As our nation commemorated the twentieth anniversary of the attacks of September 11, 2001, I listened to person after person tell their stories on television, social media, and in one-on-one conversations. Everyone who was alive on that awful day knows exactly where they were when the events unfolded, what they did, and how they felt. In listening to these stories, I realized that while we all experienced the same events, the depths of our experiences varied significantly.

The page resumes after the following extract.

with 10.2 F per nm²", "note": "F* + HCl → Cl* + HF. It's on the prepared surface, which can rebuild to a lower form. Its own record lists a doubt.", "r²SCAN+rVV10": -0.45, "HSE06-D3(BJ)": -0.39, "rev-vdW-DF2": -0.33, "RPBE": 0.15, "ωB97M-V": -0.37}, {"member": "fluorinated α-Al₂O₃(0001), with 15.3 F per nm²", "note": "F* + HCl → Cl* + HF. Its own record lists a doubt.", "r²SCAN+rVV10": -0.14, "HSE06-D3(BJ)": -0.17, "rev-vdW-DF2": -0.12, "RPBE": 0.05, "ωB97M-V": -0.14}], "agreement": {"margin": 0.03, "all methods but RPBE": {"on_each_member's_sign": {"agree": 3, "disagree": 0}, "on_each_pair's_order": {"agree": 3, "disagree": 0}}, "all methods": {"on_each_member's_sign": {"agree": 1, "disagree": 2}, "on_each_pair's_order": {"agree": 2, "disagree": 1}}, "HSE06-D3(BJ) against r²SCAN+rVV10": {"on_each_member's_sign": {"agree": 3, "disagree": 0}, "on_each_pair's_order": {"agree": 3, "disagree": 0}, "mean_difference": 0.0133, "mean_absolute_difference_as_percent_of_the_mean_size": 8.4, "mean_absolute_difference_in_changes_between_members_as_percent_of_their_mean_size": 19.6}, "rev-vdW-DF2 against r²SCAN+rVV10": {"on_each_member's_sign": {"agree": 3, "disagree": 0}, "on_each_pair's_order": {"agree": 3, "disagree": 0}, "mean_difference": 0.07, "mean_absolute_difference_as_percent_of_the_mean_size": 17.6, "mean_absolute_difference_in_changes_between_members_as_percent_of_their_mean_size": 21.7}, "ωB97M-V against r²SCAN+rVV10": {"on_each_member's_sign": {"agree": 3, "disagree": 0}, "on_each_pair's_order": {"agree": 3, "disagree": 0}, "mean_difference": 0.0333, "mean_absolute_difference_as_percent_of_the_mean_size": 8.4, "mean_absolute_difference_in_changes_between_members_as_percent_of_their_mean_size": 17.4}, "RPBE against r²SCAN+rVV10": {"on_each_member's_sign": {"agree": 1, "disagree": 2}, "on_each_pair's_order": {"agree": 2, "disagree": 1}, "mean_difference": 0.397, "mean_absolute_difference_as_percent_of_the_mean_size": 100.0, "mean_absolute_difference_in_changes_between_members_as_percent_of_their_mean_size": 89.1}}}, {"quantity": "the reaction energy, in eV", "methods_and_checks": ["A model of a step in thermal atomic layer etching. Materials and reagents are varied systematically, so this pair needn't be a known or workable etch. A star marks what is bound to the surface. Each gas is the one written molecule, though some would condense or form dimers, as those of Al and Ga do strongly. Plane-wave PAW DFT on slabs in the DFT code, with no zero-point terms. A learned potential proposed the structures, r²SCAN+rVV10 converged them, and any other method is a single point on those. This sort missed our check against the temperatures at which chlorosilanes begin to exchange Cl for F on fluoride powders, which tests only an order. Over 14 cases, the path's highest point over the free reagent in r²SCAN+rVV10 put 16 of 22 like pairs (73%) in the measured order, where the mark was 75% and chance gives 50%. No other reagent or sort of surface was tested. Si(CH₃)₄, which doesn't react, lay above SiCl₄ on 5 of the 5 fluorides that have both values, where the mark was 5 of 6. No single step's measured barrier was found. RPBE has no dispersion term, so can put a state that dispersion binds, as it does a large adsorbed molecule, far too high. The methods' agreement is therefore also counted without it. A search with twice the effort and another seed led DFT to a highest saddle or a product over 0.1 eV lower in 8 of 28 repeated cases (by up to 1.19 eV), and to another sort of outcome in 3. On bare oxides alone, it found a lower one in 4 of 7. Bound states in which the gas has reacted weren't searched for, so a largest rise can be too low. In 20 of 246 exchanges DFT happened on a deeper bound state that raises it by 0.1 to 0.6 eV (5 to 56% of the higher value)."], "members": [{"member": "amorphous Al₂O₃ with 7.2 F per nm²", "note": "F* + HCl → Cl* + HF. It's on the prepared surface, which can rebuild to a lower form. Its own record lists a doubt.", "r²SCAN+rVV10": 0.24, "HSE06-D3(BJ)": 0.12, "rev-vdW-DF2": 0.24, "RPBE": 0.29, "ωB97M-V": 0.21}, {"member": "fluorinated α-Al₂O₃(0001), with 10.2 F per nm²", "note": "F* + HCl → Cl* + HF. It's on the prepared surface, which can rebuild to a lower form. Its own record lists a doubt.", "r²SCAN+rVV10": 0.2, "HSE06-D3(BJ)": 0.08, "rev-vdW-DF2": 0.2, "RPBE": 0.25, "ωB97M-V": 0.17}, {"member": "fluorinated α-Al₂O₃(0001), with 15.3 F per nm²", "note": "F* + HCl → Cl* + HF. Its own record lists a doubt.", "r²SCAN+rVV10": 1.15, "HSE06-D3(BJ)": 0.95, "rev-vdW-DF2": 1.1, "RPBE": 1.3, "ωB97M-V": 1.07}], "agreement": {"margin": 0.03, "all methods but RPBE": {"on_each_member's_sign": {"agree": 3, "disagree": 0}, "on_each_pair's_order": {"agree": 3, "disagree": 0}}, "all methods": {"on_each_member's_sign": {"agree": 3, "disagree": 0}, "on_each_pair's_order": {"agree": 3, "disagree": 0}}, "HSE06-D3(BJ) against r²SCAN+rVV10": {"on_each_member's_sign": {"agree": 3, "disagree": 0}, "on_each_pair's_order": {"agree": 3, "disagree": 0}, "mean_difference": -0.147, "mean_absolute_difference_as_percent_of_the_mean_size": 27.7, "mean_absolute_difference_in_changes_between_members_as_percent_of_their_mean_size": 8.4}, "rev-vdW-DF2 against r²SCAN+rVV10": {"on_each_member's_sign": {"agree": 3, "disagree": 0}, "on_each_pair's_order": {"agree": 3, "disagree": 0}, "mean_difference": -0.0167, "mean_absolute_difference_as_percent_of_the_mean_size": 3.1, "mean_absolute_difference_in_changes_between_members_as_percent_of_their_mean_size": 5.3}, "ωB97M-V against r²SCAN+rVV10": {"on_each_member's_sign": {"agree": 3, "disagree": 0}, "on_each_pair's_order": {"agree": 3, "disagree": 0}, "mean_difference": -0.0467, "mean_absolute_difference_as_percent_of_the_mean_size": 8.8, "mean_absolute_difference_in_changes_between_members_as_percent_of_their_mean_size": 5.3}, "RPBE against r²SCAN+rVV10": {"on_each_member's_sign": {"agree": 3, "disagree": 0}, "on_each_pair's_order": {"agree": 3, "disagree": 0}, "mean_difference": 0.0833, "mean_absolute_difference_as_percent_of_the_mean_size": 15.7, "mean_absolute_difference_in_changes_between_members_as_percent_of_their_mean_size": 10.5}}}]}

I relived my own memories of watching the towers fall on television while working at the federal courthouse in St. Louis. My husband and I waited in line that afternoon so I could give blood, only to learn later that there wasn’t much need for blood. We joined our church family that night to pray and be in community to help ease the terror and uncertainty we felt. While I don’t normally compare one person’s pain to another’s, in these circumstances, I knew that my pain paled in comparison to many others. Then and twenty years later, I ached for the people who died, for those who escaped from the buildings, those who lost loved ones in the disaster, the children who never knew their fathers. Their heartbreaking experiences filled me with grief.
Because we lived through the events together as a collective, we all experienced some level of pain. And we easily believe others when they tell us their stories of 9/11 and the depth of their pain. Unfortunately, sometimes we tend to discount others’ pain when we haven’t experienced similar circumstances. When someone tells us of their experience with racism or sexism or other prejudice, we may not believe the person if we have not endured that type of injury. We may discount another’s pain when they tell us about a rejection they endured if they’re younger than us or if we don’t think the matter was as important as they did.
Sociologist Brené Brown said, “In order to empathize with someone’s experience you must be willing to believe them as they see it and not how you imagine their experience to be.” We need to resist the urge to think “it wasn’t that bad” or “they shouldn’t be that upset” when people trust us enough to share their pain. Jesus commanded, “You shall love your neighbor as yourself” (Mark 12:31). We never doubt the depth or breadth of our own pain. And so, if we are to love others as we love ourselves, this love should include the acknowledgement of our neighbor’s pain as they experience it.
Thankfully, we don’t have to experience the same pain as another to support and empathize with them, we just need to believe them when they tell us about their pain. God believes us when we tell God about our pain. When we believe others, we not only connect more strongly with them, but we also follow God’s command to love his people.